The maximisation of the likelihood function \({{\mathcal{L}}}_{{\rm{BiSRGM}}}=\ln {P}_{{\rm{BiSRGM}}}({{\bf{B}}}^{* })\) with respect to the unknown parameters that define it leads us to find

$${p}^{+}={L}^{+}({{\bf{B}}}^{* })/(N\cdot M),$$
(63)
$${p}^{-}={L}^{-}({{\bf{B}}}^{* })/(N\cdot M)$$
(64)

and p0 ≡ 1 − p − p+.

For more details, see Appendix D.

Free-topology bipartite signed configuration model

The Free-topology Bipartite Signed Configuration Model (BiSCM)13 is induced by the same Hamiltonian inducing its fixed-topology counterpart, i.e., \(H({\boldsymbol{\theta }},{\bf{B}})=\mathop{\sum }\nolimits_{i=1}^{N}[{\beta }_{i}{k}_{i}^{+}({\bf{B}})+{\gamma }_{i}{k}_{i}^{-}({\bf{B}})]+\mathop{\sum }\nolimits_{\alpha =1}^{M}[{\delta }_{\alpha }{h}_{\alpha }^{+}({\bf{B}})+{\eta }_{\alpha }{h}_{\alpha }^{-}({\bf{B}})]\) but, as for the BiSRGM, it cannot be further simplified. The generic entry, thus, reads

$$P({b}_{i\alpha }=+1)=\frac{{e}^{-({\beta }_{i}+{\delta }_{\alpha })}}{1+{e}^{-({\beta }_{i}+{\delta }_{\alpha })}+{e}^{-({\gamma }_{i}+{\eta }_{\alpha })}}={p}_{i\alpha }^{+},$$
(65)
$$P({b}_{i\alpha }=-1)=\frac{{e}^{-({\gamma }_{i}+{\eta }_{\alpha })}}{1+{e}^{-({\beta }_{i}+{\delta }_{\alpha })}+{e}^{-({\gamma }_{i}+{\eta }_{\alpha })}}={p}_{i\alpha }^{-}$$
(66)

and \({p}_{i\alpha }^{0}\equiv 1-{p}_{i\alpha }^{-}-{p}_{i\alpha }^{+}\). In words, biα obeys a generalised Bernoulli distribution whose probability coefficients are determined by the imposed constraints. Given any two nodes i and α, they are connected by a positive link with probability \({p}_{i\alpha }^{+}\), by a negative link with probability \({p}_{i\alpha }^{-}\) and are disconnected with probability \({p}_{i\alpha }^{0}\).
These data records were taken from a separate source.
Computed values

According to LAK, ordered In₀.₃₇₅Ga₀.₆₂₅As₀.₈₇₅Sb₀.₁₂₅ (Pm, monoclinic) has a reflectance at 589 nm of 35.36 %, a refractive index at 589 nm of 3.858, a refractive index at 193 nm of 1.318 and an extinction coefficient at 193 nm of 2.519. According to WC, B2 NiMn (Pm-3m) (+1% uniaxial strain along [001]) has a density of states within about 0.2 eV of the Fermi level of 0.800 states/eV per atom, a mean Fermi velocity of 3.220 10⁵ m/s, a spin polarisation near the Fermi level of -62.41 % and a largest spin moment on one atom of 3.327 μB. At the r²SCAN level, FePSe (P2₁/c, monoclinic) (+1.5% uniaxial strain along [001]) (remark: doubtful: the gap is so narrow that the bands may be inverted) shows a mean electron mass of 1.82 electron masses. At the PBEsol level, intermetallic CrRh (Amm2, orthorhombic) shows a density of states within about 0.4 eV of the Fermi level of 0.961 states/eV per atom, a shear modulus (Hill average) of 116.4 GPa, a Young's modulus (Hill average) of 307.1 GPa, a Poisson's ratio (Hill average) of 0.319, a longitudinal speed of sound in a polycrystal of 6.521 km/s and a transverse speed of sound in a polycrystal of 3.360 km/s. At the PBEsol level, NdAlH₆ (neodymium aluminum hydride) (R-3m, rhombohedral) (remark: not the ground state) shows a net moment of 0.38 μB per atom. According to r2SCAN+rVV10, Hf2TiSe4Te2 (C2/m) (remark: doubtful: it includes the strain energy of another functional's geometry) has an energy of formation of -1.26 eV per atom. At the SevenNet-0 (machine-learned potential) level, Cu2SiSe4 (I-42m) (+2.4% biaxial strain in the (110) plane) shows an energy relative to the unstrained cell of 4.510 meV/atom and a mean in-plane stress, positive in tension of 1.268 GPa. According to BEEF-vdW, ordered Cd₀.₆Mg₀.₄Se₀.₈Te₀.₂ (R3m, rhombohedral) has a mean electron mass of 0.11 electron masses. According to PBEsol, an isolated sheet of NbSe₂Cl₂ (-2% uniaxial strain in its plane, at right angles to a shortest lattice vector) has a mean electron mass of 1.34 electron masses. At the PBEsol level, intermetallic MnGa₄ (Im-3m, cubic) (+3% shear strain between [110] and [001]) (remark: not the ground state) shows a density of states within about 0.2 eV of the Fermi level of 0.443 states/eV per atom, a spin polarisation near the Fermi level of 45.24 %, a largest spin moment on one atom of 0.582 μB, an energy relative to the unstrained cell of 3.581 meV/atom and a shear stress of 2.258 GPa. In the lab, unstrained MnGa4 (cubic PtHg4 type, Im-3m) shows an ordered moment of 0.8 μB (for Mn, 1.5 K, neutron powder diffraction). At the HSE12 level, intermetallic Y₂PdMn₃Sn₄ (P-4m2, tetragonal) (on the lattice of Y2PdMn3Ga4) shows a computed band gap of 0.00 eV. According to r²SCAN, intermetallic Co₂Zn₂GaSn (Amm2, orthorhombic) has a volume of 15.6 Å³ per atom. According to MACE-MPA-0 (machine-learned potential), PdPtSe₄ (palladium platinum selenide) (Pca2₁, orthorhombic) has an energy of formation of -0.25 eV per atom. At the revTPSS level, HfWSe₄ (hafnium tungsten selenide) (P2/m, monoclinic) shows a density of states within about 0.2 eV of the Fermi level of 0.526 states/eV per atom. According to PET-OMAD-S (machine-learned potential), NbMoSnC (P-3m1) has an energy of formation of -0.29 eV per atom. According to r²SCAN, Ce3Ni2B2N3 (I4/mmm) (-1% biaxial strain in the (001) plane) has a volume of 12.6 Å³ per atom. In the lab, unstrained Ce3Ni2B2N3 (I4/mmm) shows a volume of 13.01 Å³/atom (diffraction). According to LDA, intermetallic MnRhCoAl (P-42m, tetragonal) has a net moment of 1.01 μB per atom. According to PBEsol, ordered Ga₀.₅Al₀.₅BP₂ (P3m1, trigonal) (remark: doubtful: the gap is so narrow that the bands may be inverted) has a hole mass (harmonic mean over directions) of 0.370 m_e. According to PBEsol, intermetallic MnCo₄Ga₃ (Pmmm, orthorhombic) has an energy of formation of -0.25 eV per atom. According to GW (G0W0@PBEsol), K₂RbAsF₆ (Fm-3m, cubic) has an onset of strong absorption (10 per μm) of 6.640 eV, a reflectance at 589 nm of 3.514 %, a refractive index at 589 nm of 1.461, an extinction coefficient at 589 nm of 0.000, a refractive index at 193 nm of 1.801 and an extinction coefficient at 193 nm of 0.001. At the PET-OMAD-S (machine-learned potential) level, Zr₅TaGe₄ (zirconium tantalum germanide) (P4/m, tetragonal) (-2% biaxial strain in the (001) plane) shows a volume of 18.0 Å³ per atom. At the rev-vdW-DF2 level, Ag2Bi2O2SSe (P4mm) shows a mean electron mass of 0.20 electron masses. According to PBEsol+DMFT, intermetallic MnFe₂PtNi₂ (P4mm, tetragonal) has a largest lasting moment of a d shell in the paramagnet of 3.394 μB and a largest instantaneous moment of a d shell of 3.586 μB. According to PET-MAD-S 1.6 (machine-learned potential), MoPb₃S₆Se₂ (C2/m, monoclinic) has a volume of 26.9 Å³ per atom. At the RPA@r2SCAN level, Al2Mo5 (C2/m) shows an energy of formation of -0.10 eV per atom. At the PBEsol level, GaAl₄N₂As₃ (I-4m2, tetragonal) (remark: without LO-TO splitting) shows a top optical phonon of 530 cm⁻¹. At the LDA level, YbRu₃B₂ (ytterbium ruthenium boride) (P6/mmm, hexagonal) (remark: doubtful: the average over energy may be far from the value at the Fermi level itself, and can even change the other way) shows a density of states within about 0.2 eV of the Fermi level of 1.635 states/eV per atom. According to PET-OMat-S (machine-learned potential), ZrPtGe (zirconium platinum germanide) (Pnma, orthorhombic) (+0.5% biaxial strain in the (001) plane) has an energy relative to the unstrained cell of 0.763 meV/atom and a mean in-plane stress, positive in tension of 1.386 GPa. At the PBEsol level, intermetallic Mn₂Ir₃Zn (P4/mmm, tetragonal) (remark: not the ground state) shows a density of states within about 0.2 eV of the Fermi level of 0.882 states/eV per atom, a spin polarisation near the Fermi level of 8.68 % and a largest spin moment on one atom of 0.748 μB. According to r²SCAN, V2MoO8 (C2) has a mean electron mass of 0.91 electron masses. At the SevenNet-l3i5 (machine-learned potential) level, lead metastannate (R-3, rhombohedral) shows a volume of 17.3 Å³ per atom. In experiments on PbSnO3 (Fd-3m), the volume is 15.39 Å³/atom (diffraction). At the LDA level, Pb₂CdS₂Se (Immm, orthorhombic) shows a computed band gap of 0.22 eV.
## NbMoCo4 (space group #216), under biaxial strain of -3.6% in the (001) plane, other dimensions fixed
DFT (PBEsol) results
density of states within about 0.2 eV of the Fermi level: 1.623 states/eV per atom
energy relative to the unstrained cell: 67.50 meV/atom
mean in-plane stress, positive in tension: -27.32 GPa

## orthorhombic platinum monogermanide, under biaxial strain of +2.25% in the (001) plane, other dimensions fixed
rSCAN results
density of states within about 0.2 eV of the Fermi level: 0.238 states/eV per atom

## ordered Ga1.5Al0.5O3 (space group #146), (0001) biaxial strain, ε = +1.5%
DFT (PBE) results
hole mass (harmonic mean over directions): 1.706 m_e
energy relative to the unstrained cell: 5.795 meV/atom
mean in-plane stress, positive in tension: 6.546 GPa

## Sn3P4 (space group #176)
DFT (PBEsol) results
energy of formation: 0.3 eV/atom

## MoVS4 (space group P-6m2)
DFT-LDA results
net moment: 0.0 μB/atom

## ordered Ta0.5Nb0.5C (space group #166), under an applied pressure of 6 GPa
PET-OMat-S (machine-learned potential) results
volume: 11 Å³/atom

## BaIrAgIn2 (space group #107), +1% uniaxial deformation along [110]
DFT (PBEsol) results
volume: 24 Å³/atom

## MgZn5O6 (space group R3)
HSE06 hybrid DFT results
computed band gap: 2.9 eV

## InBSb2 (space group #160), under an applied pressure of 4.5 GPa
DFT (PBEsol) results
computed band gap: 0.0 eV

## ordered In0.25Al0.75P0.25As0.75 (space group #6), -0.8% uniaxial deformation along [001]
PBE+D4 results
hole mass (harmonic mean over directions): 0.241 m_e

## CoNiCu2 (space group #65)
MACE-MPA-0 (machine-learned potential) results
energy of formation: 0.1 eV/atom

## MnPtSb (space group #216)
AM05 results
energy of formation: -0.3 eV/atom

## LiAuSb (space group #129)
BLYP results
computed band gap: 0.0 eV

## Ni (space group Fm-3m)
DFT-LDA results
elastic constant C12: 213.8 GPa
elastic constant C44: 157.0 GPa
largest spin moment on one atom: 0.618 μB
Poisson's ratio (Hill average): 0.310
longitudinal speed of sound in a polycrystal: 6.518 km/s
transverse speed of sound in a polycrystal: 3.421 km/s
observed: C12 153 GPa (fcc, 300 K), C44 124.7 GPa (fcc), ordered moment 0.62 μB (for Ni, neutron scattering), Poisson's ratio 0.31 (293 K), longitudinal speed of sound 6040 m/s (298 K), transverse speed of sound 3 km/s (approximate)

## FeAlO3 (space group #155), under an applied pressure of 4 GPa
rigid-ion Morse (force field) results
remark: without LO-TO splitting
top optical phonon: 907 cm-1

## CdMnSSe (space group #8)
SevenNet-0 (machine-learned potential) results
volume: 26 Å³/atom

## cubic dimagnesium germanide, under an applied pressure of 1.5 GPa
PET-MAD-S 1.6 (machine-learned potential) results
volume: 21 Å³/atom

## ZrTi3V2N6 (space group Pmm2)
DFT-LDA results
computed band gap: 0.0 eV

## tantalum diarsenide (TaAs2) (space group #180)
r2SCAN+SOC results
volume: 17 Å³/atom

## Au (space group Fm-3m)
r2SCAN+rVV10 results
volume: 17 Å³/atom
observed: volume 16.96 Å³/atom (diffraction)

## AgReS4 (space group #227)
DFT (PBE) results
density: 4.386 g/cm³
mean distance to the nearest neighbour: 2.216 Å
lattice constant a: 10.86 Å
mean distance from the Ag site to its 12 nearest neighbours: 3.877 Å

## ordered Cd0.4Mg0.4Zn0.2Te (space group #160)
mBJ results
hole mass (harmonic mean over directions): 0.421 m_e

## Zr4Co7Ge6 (space group #229), +1.5% uniaxial deformation along [001]
MACE-MPA-0 (machine-learned potential) results
energy relative to the unstrained cell: 2.112 meV/atom
uniaxial stress, positive in tension: 3.088 GPa

## CsKMoF6 (space group #216)
DFT-LDA results
lattice constant a: 8.462 Å
density: 4.187 g/cm³
mean distance to the nearest neighbour: 2.178 Å
shortest distance from F to its first shell of neighbours: 1.944 Å
longest distance from F to its first shell of neighbours: 1.944 Å

## TiSiC2 (space group P3m1)
DFT (PBE) results
elastic constant C33: 356.1 GPa
elastic constant C44: 39.68 GPa
Poisson's ratio (Hill average): 0.315
longitudinal speed of sound in a polycrystal: 8.959 km/s
transverse speed of sound in a polycrystal: 4.655 km/s
elastic Debye temperature: 680.8 K

## MgCo6P4 (space group #187), +1% uniaxial deformation along [0001]
DFT-LDA results
density of states within about 0.4 eV of the Fermi level: 0.586 states/eV per atom

## RuMn (space group #221)
WC results
density of states within about 0.2 eV of the Fermi level: 0.636 states/eV per atom
mean Fermi velocity: 5.009 10⁵ m/s
spin polarisation near the Fermi level: 66.08 %
largest spin moment on one atom: 2.854 μB

## BiSbSeTe2 (space group Cm), +1% biaxial strain in the (001) plane
r2SCAN0 results
computed smallest direct gap: 1.198 eV

## Cd6S3Se2Te (space group Cm)
DFT (PBEsol) results
shortest distance from Te to its first shell of neighbours: 2.755 Å
longest distance from Te to its first shell of neighbours: 2.787 Å

## LiInOTe (space group #25)
DFT-LDA results
longest distance from O to its first shell of neighbours: 2.113 Å

## TaNbV3Mn (space group #160), under biaxial strain of +2% in the (0001) plane, other dimensions fixed
PET-MAD-S 1.6 (machine-learned potential) results
energy relative to the unstrained cell: 14.58 meV/atom
mean in-plane stress, positive in tension: 7.934 GPa

## Al7As6Sb (space group #119)
GFN1-xTB (tight binding) results
lowest optical phonon at the zone centre (negative if imaginary): -36.45 cm⁻¹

The maximisation of the likelihood function \({{\mathcal{L}}}_{{\rm{BiSCM}}}=\ln {P}_{{\rm{BiSCM}}}({{\bf{B}}}^{* })\) with respect to the unknown parameters that define it leads us to find

$${k}_{i}^{+}({{\bf{B}}}^{* })=\langle {k}_{i}^{+}\rangle ,\quad \forall \,i,$$
(67)
$${k}_{i}^{-}({{\bf{B}}}^{* })=\langle {k}_{i}^{-}\rangle ,\quad \forall \,i,$$
(68)
$${h}_{\alpha }^{+}({{\bf{B}}}^{* })=\langle {h}_{\alpha }^{+}\rangle ,\quad \forall \,\alpha ,$$
(69)
$${h}_{\alpha }^{-}({{\bf{B}}}^{* })=\langle {h}_{\alpha }^{-}\rangle ,\quad \forall \,\alpha .$$
(70)

The system above can be solved only numerically, along the guidelines provided in ref. 66.

For more details, see Appendices D and E. Here, we have solved it by employing the SIMONA Matlab-coded package, available at this URL.

Let us conclude this section by mentioning that BiSCM can be obtained as a special case of the Bipartite Score Configuration Model presented in ref. 67.